Hog development equals higher corn prices, more jobs

SDSU Extension swine specialist Robert Thaler shares the economic benefits hogs can bring.

Growth in the hog industry in south central South Dakota isn’t benefiting just the farmers who build the barns and do the hog chores, according to Robert Thaler, South Dakota State University Extension swine specialist.
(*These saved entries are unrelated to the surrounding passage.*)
Relaxed structures from a DFT study of the etch step (*Ge)2(*GeH)SiH + H2O(g) → (*Ge)2SiH(OH) + *GeH2 (H2O breaking the Si-Ge dimer bond) on Si0.5Ge0.5(100)-(2×1), with one H on each dimer atom

They can include metastable forms and reference structures, such as a clean host or a free molecule. Learned potentials proposed many of the starting structures, and made any amorphous part.

A slab (Ge28H26OSi28), relaxed in r2SCAN+rVV10 with the first 32 atoms held:
83
Lattice="11.0667 0 0 0 11.0667 0 0 0 25" pbc="T T F"
H 3.598 0.842 6.015
H 9.121 0.841 6.005
H 4.704 1.916 6.021
H 10.257 1.954 6.036
H 0.807 3.582 6.037
H 6.372 3.599 6.016
H 1.93 4.685 6.029
H 7.483 4.721 6.046
H 9.133 6.326 6.044
H 3.584 6.371 6
H 4.724 7.489 6.036
H 10.237 7.505 6.044
H 0.831 9.102 6.049
H 6.342 9.119 6.042
H 1.928 10.234 6.016
H 7.467 10.225 6.018
Ge 2.767 0 6.959
Ge 8.3 0 6.959
Si 0 2.767 6.959
Ge 5.533 2.767 6.959
Ge 2.767 5.533 6.959
Si 8.3 5.533 6.959
Si 0 8.3 6.959
Si 5.533 8.3 6.959
Si 1.383 1.383 8.343
Ge 6.917 1.383 8.343
Si 4.15 4.15 8.343
Ge 9.683 4.15 8.343
Si 1.383 6.917 8.343
Si 6.917 6.917 8.343
Ge 4.15 9.683 8.343
Ge 9.683 9.683 8.343
Si 2.724 2.808 9.674
Si 0.051 5.513 9.703
Ge 5.532 5.534 9.721
Ge 2.752 8.279 9.742
Si 8.26 8.303 9.688
Si 5.551 11.047 9.714
Ge 11.065 0.044 9.761
Ge 8.333 2.739 9.786
Ge 4.118 1.385 10.981
Ge 9.667 6.901 10.988
Si 1.367 4.13 11.136
Si 6.933 4.163 11.056
Si 1.394 9.7 11.059
Si 9.716 1.397 11.23
Ge 4.16 6.92 11.221
Ge 6.909 9.666 11.169
Ge 5.536 2.775 12.361
Si 8.279 5.542 12.352
Ge 11.056 8.32 12.373
Si 2.77 11.058 12.351
Si 0.035 2.766 12.578
Ge 2.725 5.496 12.62
Si 5.537 8.307 12.636
Ge 8.343 11.057 12.639
Si 1.461 1.291 13.815
Ge 9.635 4.244 13.848
Si 6.985 6.836 13.835
Si 4.081 9.776 13.83
Ge 6.829 1.439 13.93
Ge 4.226 4.076 13.943
Ge 1.287 6.987 13.948
Si 9.781 9.606 13.922
Si 4.995 0.456 15.104
Ge 3.26 2.177 15.141
Si 6.065 5.076 15.107
Si 10.523 6.046 15.148
Ge 8.793 7.773 15.115
Ge 2.28 8.876 15.132
Si 0.524 10.59 15.062
Ge 7.779 3.326 15.152
H 5.344 0.041 16.495
H 5.723 5.49 16.5
H 10.838 5.617 16.54
H 8.328 8.14 16.537
H 0.184 11.03 16.454
H 2.831 2.518 16.577
H 8.187 2.985 16.596
H 2.705 8.559 16.571
O 0.064 8.29 17.623
H 0.064 9.248 17.713
H 10.258 8.02 17.926

A slab (Ge28H26OSi28), relaxed in r2SCAN+rVV10 with the first 32 atoms held:
83
Lattice="11.0667 0 0 0 11.0667 0 0 0 25" pbc="T T F"
H 3.598 0.842 6.015
H 9.121 0.841 6.005
H 4.704 1.916 6.021
H 10.257 1.954 6.036
H 0.807 3.582 6.037
H 6.372 3.599 6.016
H 1.93 4.685 6.029
H 7.483 4.721 6.046
H 9.133 6.326 6.044
H 3.584 6.371 6
H 4.724 7.489 6.036
H 10.237 7.505 6.044
H 0.831 9.102 6.049
H 6.342 9.119 6.042
H 1.928 10.234 6.016
H 7.467 10.225 6.018
Ge 2.767 0 6.959
Ge 8.3 0 6.959
Si 0 2.767 6.959
Ge 5.533 2.767 6.959
Ge 2.767 5.533 6.959
Si 8.3 5.533 6.959
Si 0 8.3 6.959
Si 5.533 8.3 6.959
Si 1.383 1.383 8.343
Ge 6.917 1.383 8.343
Si 4.15 4.15 8.343
Ge 9.683 4.15 8.343
Si 1.383 6.917 8.343
Si 6.917 6.917 8.343
Ge 4.15 9.683 8.343
Ge 9.683 9.683 8.343
Si 2.723 2.807 9.674
Si 0.049 5.512 9.703
Ge 5.535 5.534 9.722
Ge 2.755 8.278 9.741
Si 8.258 8.301 9.688
Si 5.55 11.045 9.714
Ge 11.064 0.047 9.76
Ge 8.333 2.742 9.787
Ge 4.116 1.382 10.98
Ge 9.664 6.899 10.988
Si 1.364 4.127 11.135
Si 6.937 4.166 11.063
Si 1.395 9.702 11.053
Si 9.715 1.401 11.23
Ge 4.165 6.92 11.222
Ge 6.906 9.663 11.169
Ge 5.533 2.773 12.355
Si 8.282 5.545 12.369
Ge 11.053 8.326 12.357
Si 2.768 11.056 12.354
Si 0.034 2.767 12.586
Ge 2.725 5.496 12.609
Si 5.541 8.303 12.646
Ge 8.343 11.055 12.63
Si 1.458 1.285 13.821
Si 4.079 9.773 13.836
Ge 6.822 1.428 13.918
Ge 4.219 4.073 13.934
Ge 9.639 4.247 13.87
Si 6.998 6.844 13.861
Ge 1.277 6.983 13.921
Si 9.78 9.604 13.907
Si 4.992 0.456 15.106
Ge 3.257 2.178 15.14
Ge 7.767 3.313 15.142
Si 6.057 5.069 15.102
Ge 8.808 7.79 15.141
Ge 2.261 8.871 15.117
Si 0.508 10.588 15.066
Si 10.531 6.059 15.16
H 5.35 0.047 16.497
H 5.68 5.461 16.496
H 10.925 5.661 16.539
H 0.164 10.999 16.46
H 2.835 2.525 16.577
H 8.152 2.934 16.589
H 8.379 8.208 16.552
H 2.662 8.53 16.562
H 8.298 4.669 17.782
O 8.37 5.63 17.761
H 7.463 5.935 17.856

A slab (Ge28H26OSi28), relaxed in r2SCAN+rVV10 with the first 32 atoms held:
83
Lattice="11.0667 0 0 0 11.0667 0 0 0 25" pbc="T T F"
H 3.598 0.842 6.015
H 9.121 0.841 6.005
H 4.704 1.916 6.021
H 10.257 1.954 6.036
H 0.807 3.582 6.037
H 6.372 3.599 6.016
H 1.93 4.685 6.029
H 7.483 4.721 6.046
H 9.133 6.326 6.044
H 3.584 6.371 6
H 4.724 7.489 6.036
H 10.237 7.505 6.044
H 0.831 9.102 6.049
H 6.342 9.119 6.042
H 1.928 10.234 6.016
H 7.467 10.225 6.018
Ge 2.767 0 6.959
Ge 8.3 0 6.959
Si 0 2.767 6.959
Ge 5.533 2.767 6.959
Ge 2.767 5.533 6.959
Si 8.3 5.533 6.959
Si 0 8.3 6.959
Si 5.533 8.3 6.959
Si 1.383 1.383 8.343
Ge 6.917 1.383 8.343
Si 4.15 4.15 8.343
Ge 9.683 4.15 8.343
Si 1.383 6.917 8.343
Si 6.917 6.917 8.343
Ge 4.15 9.683 8.343
Ge 9.683 9.683 8.343
Si 2.726 2.806 9.674
Si 0.054 5.51 9.704
Ge 5.552 5.526 9.722
Ge 2.733 8.286 9.742
Si 8.255 8.307 9.689
Si 5.55 11.047 9.713
Ge 0.006 0.025 9.76
Ge 8.325 2.761 9.786
Ge 4.117 1.381 10.983
Ge 9.665 6.899 10.982
Si 1.372 4.125 11.135
Si 6.96 4.191 11.104
Si 1.366 9.672 11.103
Si 9.717 1.4 11.18
Ge 4.16 6.92 11.175
Ge 6.903 9.67 11.172
Ge 5.539 2.779 12.361
Si 8.321 5.588 12.421
Ge 11.003 8.281 12.434
Si 2.764 11.05 12.355
Si 0.028 2.736 12.544
Ge 8.354 0.027 12.597
Ge 2.752 5.508 12.583
Si 5.504 8.295 12.607
Si 1.456 1.285 13.812
Si 6.951 6.877 13.849
Si 4.077 9.77 13.831
Ge 6.834 1.438 13.921
Ge 4.226 4.081 13.934
Ge 9.668 4.207 13.851
Ge 1.318 6.965 13.945
Si 9.746 9.658 13.918
Si 4.997 0.456 15.095
Ge 3.264 2.176 15.126
Ge 7.778 3.328 15.148
Si 6.062 5.082 15.107
Ge 2.265 8.881 15.133
Si 0.507 10.598 15.073
Si 0.165 5.35 15.246
Ge 8.198 8.394 15.221
H 1.177 4.304 15.594
H 7.17 9.398 15.77
H 8.842 7.707 16.421
H 5.337 0.056 16.492
H 5.721 5.475 16.507
H 0.174 11.017 16.468
H 2.847 2.508 16.567
H 8.175 2.991 16.6
O 10.625 6.002 16.637
H 2.67 8.554 16.579
H 10.096 5.43 17.199

A slab (Ge28H26OSi28), relaxed in r2SCAN+rVV10 with the first 32 atoms held:
83
Lattice="11.0667 0 0 0 11.0667 0 0 0 25" pbc="T T F"
H 3.598 0.842 6.015
H 9.121 0.841 6.006
H 4.704 1.916 6.021
H 10.257 1.954 6.036
H 0.807 3.582 6.037
H 6.372 3.599 6.017
H 1.93 4.685 6.029
H 7.483 4.721 6.046
H 9.133 6.326 6.044
H 3.584 6.371 6
H 4.724 7.488 6.036
H 10.237 7.505 6.044
H 0.831 9.102 6.049
H 6.342 9.119 6.042
H 1.928 10.234 6.017
H 7.467 10.225 6.018
Ge 2.767 0 6.959
Ge 8.3 0 6.959
Si 0 2.767 6.959
Ge 5.533 2.767 6.959
Ge 2.767 5.533 6.959
Si 8.3 5.533 6.959
Si 0 8.3 6.959
Si 5.533 8.3 6.959
Si 1.383 1.383 8.343
Ge 6.917 1.383 8.343
Si 4.15 4.15 8.343
Ge 9.683 4.15 8.343
Si 1.383 6.917 8.343
Si 6.917 6.917 8.343
Ge 4.15 9.683 8.343
Ge 9.683 9.683 8.343
Si 2.725 2.806 9.673
Si 0.054 5.509 9.704
Ge 5.552 5.526 9.722
Ge 2.734 8.286 9.741
Si 8.255 8.306 9.689
Si 5.549 11.047 9.713
Ge 0.005 0.025 9.76
Ge 8.325 2.761 9.786
Ge 4.117 1.382 10.982
Ge 9.664 6.899 10.982
Si 1.371 4.125 11.136
Si 6.96 4.19 11.105
Si 1.368 9.673 11.101
Si 9.718 1.403 11.181
Ge 4.158 6.918 11.175
Ge 6.903 9.669 11.171
Ge 5.538 2.779 12.36
Si 8.328 5.581 12.422
Ge 11.008 8.277 12.43
Si 2.764 11.051 12.354
Si 0.027 2.739 12.547
Ge 8.349 0.033 12.595
Ge 2.749 5.508 12.586
Si 5.502 8.296 12.605
Si 1.458 1.288 13.811
Si 6.942 6.861 13.843
Si 4.076 9.771 13.831
Ge 6.833 1.444 13.923
Ge 4.226 4.081 13.934
Ge 9.671 4.206 13.865
Si 9.76 9.669 13.905
Ge 1.308 6.956 13.95
Si 4.997 0.457 15.094
Ge 3.264 2.177 15.128
Si 6.063 5.072 15.115
Ge 2.265 8.875 15.128
Si 0.514 10.601 15.076
Ge 7.784 3.322 15.16
Ge 8.181 8.414 15.181
Si 0.145 5.358 15.289
H 1.163 4.344 15.676
H 7.164 9.41 15.761
H 8.79 7.763 16.438
H 5.338 0.056 16.49
H 5.717 5.479 16.509
H 0.171 11.015 16.468
H 2.845 2.51 16.568
H 8.17 2.973 16.606
H 2.669 8.555 16.576
O 10.605 5.876 16.726
H 9.927 6.562 16.705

It’s narrowed the corn basis for everyone and created jobs in rural South Dakota, too.

Corn basis

In a presentation at the 2018 South Dakota Livestock Summit, Thaler showed what’s happened to the corn basis in Parkston, S.D., which has been the hub of hog development in south central South Dakota. He compared it to corn basis in Sioux Center, Iowa. Sioux Center is in Sioux County, the No. 1 hog producing county in Iowa. Parkston is approximately 100 miles west of Sioux Center.

Between 2014 and mid-2018, the difference between the Sioux Center basis and the Parkston basis narrowed 28 cents per bushel. The decrease reflected added demand for corn around Parkston, he said.

Given average yields, gross income per of corn would have increased $56 per acre in the Parkston area

“Hogs have been a win for farmers, even if they don’t have hogs,” Thaler said.

More jobs

Thirteen to 15 people are needed to work a 5,400-head sow barn, Thaler said. Daily chores in a 2,400-head finishing barn takes one person about two hours per day. In a 2,400-head nursery, one person will have to spend about two and a half to four hours a day taking care of the pigs.

But those aren’t the only jobs that are created by hogs.

For the 2018 Livestock Summit presentation, Thaler asked construction companies, equipment manufacturers and feed suppliers in south central South Dakota how many jobs they added due to expansion of the hog industry. He came up with estimate of approximately 300 jobs.

table showing number of jobs created in south central South Dakota due to hog industry expansion

“It seems pretty clear. If you want to create jobs in rural towns, you have to have chores to do on the farm,” Thaler said, quoting Bill Even, former South Dakota secretary of agriculture and the current CEO of the National Pork Board.